The line containing "Simulation summary" opens the span to copy, and the last line of the records below closes it. Write out that span exactly.

○ ○ ○ ○ ○

WSSe, 2D sheet, strained +1.6% along both in-plane axes; HSE06@PBE; calculated smallest direct gap: 1.960 eV
ErCr7O12 (space group Im-3); PBE+U (remark: 4f levels left out); calculated Eg sampled on the k-grid (possibly larger than the full-zone gap, set to 0 when less than 0.1 eV): 0.55 eV
BaSrIrO4 (space group I4mm), +2.4% biaxial strain in the (001) plane; GGA-PBEsol; volume: 14.7 Å^3/atom
Co6AgNi (space group P-6m2); EAM (force field); K0: 164 GPa
GeSi5 (space group Imm2), ε_[001] = +3%, uniaxial; Tersoff (force field) (remark: without LO-TO splitting); maximum zone-center phonon frequency (no LO-TO splitting): 524 cm^-1
α-Fe; DFT-LDA; volume: 10.4 Å^3/atom [expt.: volume = 11.78 Å³/atom (298 K, diffraction)]
MnTiCl6, 2D sheet, strained +2.4% along both in-plane axes; PBE+D2; electron affinity: 5.66 eV
NiAuSn8 (space group C222); SevenNet-l3i5 (machine-learned potential) (remark: without LO-TO splitting); maximum zone-center phonon frequency (no LO-TO splitting): 130 cm^-1
CdF2, 2D sheet; r2SCAN meta-GGA; avg. NN distance rNN: 2.256 Å; thickness between the outermost atoms: 1.970 Å; lattice parameter a: 3.515 Å; average distance from the F site to its 3 nearest neighbors: 2.256 Å
Mn3AsC (space group Pm-3m); GGA-PBEsol (remark: not the ground state; doubtful: it includes the strain energy of another functional's geometry); E_f: 0.00 eV/atom
BiNbP2I2 (space group P2/m); PBE+D3(BJ); E_f: -0.03 eV/atom
ordered GeS0.5Se0.5, 2D sheet; rSCAN; ionization potential: 4.46 eV
Ag2InSn (space group P3m1), under biaxial strain of -2% in the (0001) plane; RPBE; calculated energy gap: 0.00 eV
CsLiH4SO5 (space group Cm), +3% biaxial strain in the (001) plane, other dimensions held; GGA-PBE; me*: 0.99 mₑ
Mn6Co2CN (space group P4/mmm), keeping the Mn6Hg2CN lattice; GGA-PBE; avg. NN distance rNN: 2.180 Å; average distance from the Co site to its 12 nearest neighbors: 2.853 Å
PdBrCl (space group Cc); rev-vdW-DF2; me*: 0.65 mₑ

Simulation summary

Hf6Zr3GeO20 in P-42m by HSE06 hybrid DFT → calculated band gap 5.9 eV
CoO$_3$Rb$_2$ in Cmce by HSE06 hybrid DFT → calculated band gap 3.1 eV
cubic Na$_3$SbSe$_4$ in I$\bar{4}$3m by r2SCAN+rVV10 → calculated band gap 1.4 eV
BiFNiO$_2$ in Cm by HSE06 hybrid DFT → calculated band gap 3.2 eV
AuCsKPb$_3$RbSn in Pmn2$_1$ by G0W0 with spin-orbit coupling → calculated band gap 1.1 eV
Ga$_5$NbRu$_6$ in Cmmm by r2SCAN meta-GGA → calculated band gap 0.0 eV
FeN$_6$Ta$_3$ in Ia$\bar{3}$ by r2SCAN meta-GGA → calculated band gap 0.1 eV
InO$_4$Ru in Pbcn by r2SCAN meta-GGA → calculated band gap 0.5 eV
PbCd3O2(OH)4F2 in P2/m by r2SCAN+rVV10 → calculated band gap 0.8 eV
cubic O$_3$SrTi in Pm$\bar{3}$m by HSE06 hybrid DFT → calculated band gap 3.3 eV [experimental value: band gap 3.2 eV (bulk)]
Cr$_4$FeNaS$_8$ in F$\bar{4}$3m by HSE06 hybrid DFT → calculated band gap 1.6 eV
Fe$_2$O$_9$W$_2$ in C2/c by r2SCAN+U → calculated band gap 2.4 eV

○ ○ ○ ○ ○

**Your solution**:
Simulation summary

Hf6Zr3GeO20 in P-42m by HSE06 hybrid DFT → calculated band gap 5.9 eV
CoO$_3$Rb$_2$ in Cmce by HSE06 hybrid DFT → calculated band gap 3.1 eV
cubic Na$_3$SbSe$_4$ in I$\bar{4}$3m by r2SCAN+rVV10 → calculated band gap 1.4 eV
BiFNiO$_2$ in Cm by HSE06 hybrid DFT → calculated band gap 3.2 eV
AuCsKPb$_3$RbSn in Pmn2$_1$ by G0W0 with spin-orbit coupling → calculated band gap 1.1 eV
Ga$_5$NbRu$_6$ in Cmmm by r2SCAN meta-GGA → calculated band gap 0.0 eV
FeN$_6$Ta$_3$ in Ia$\bar{3}$ by r2SCAN meta-GGA → calculated band gap 0.1 eV
InO$_4$Ru in Pbcn by r2SCAN meta-GGA → calculated band gap 0.5 eV
PbCd3O2(OH)4F2 in P2/m by r2SCAN+rVV10 → calculated band gap 0.8 eV
cubic O$_3$SrTi in Pm$\bar{3}$m by HSE06 hybrid DFT → calculated band gap 3.3 eV [experimental value: band gap 3.2 eV (bulk)]
Cr$_4$FeNaS$_8$ in F$\bar{4}$3m by HSE06 hybrid DFT → calculated band gap 1.6 eV
Fe$_2$O$_9$W$_2$ in C2/c by r2SCAN+U → calculated band gap 2.4 eV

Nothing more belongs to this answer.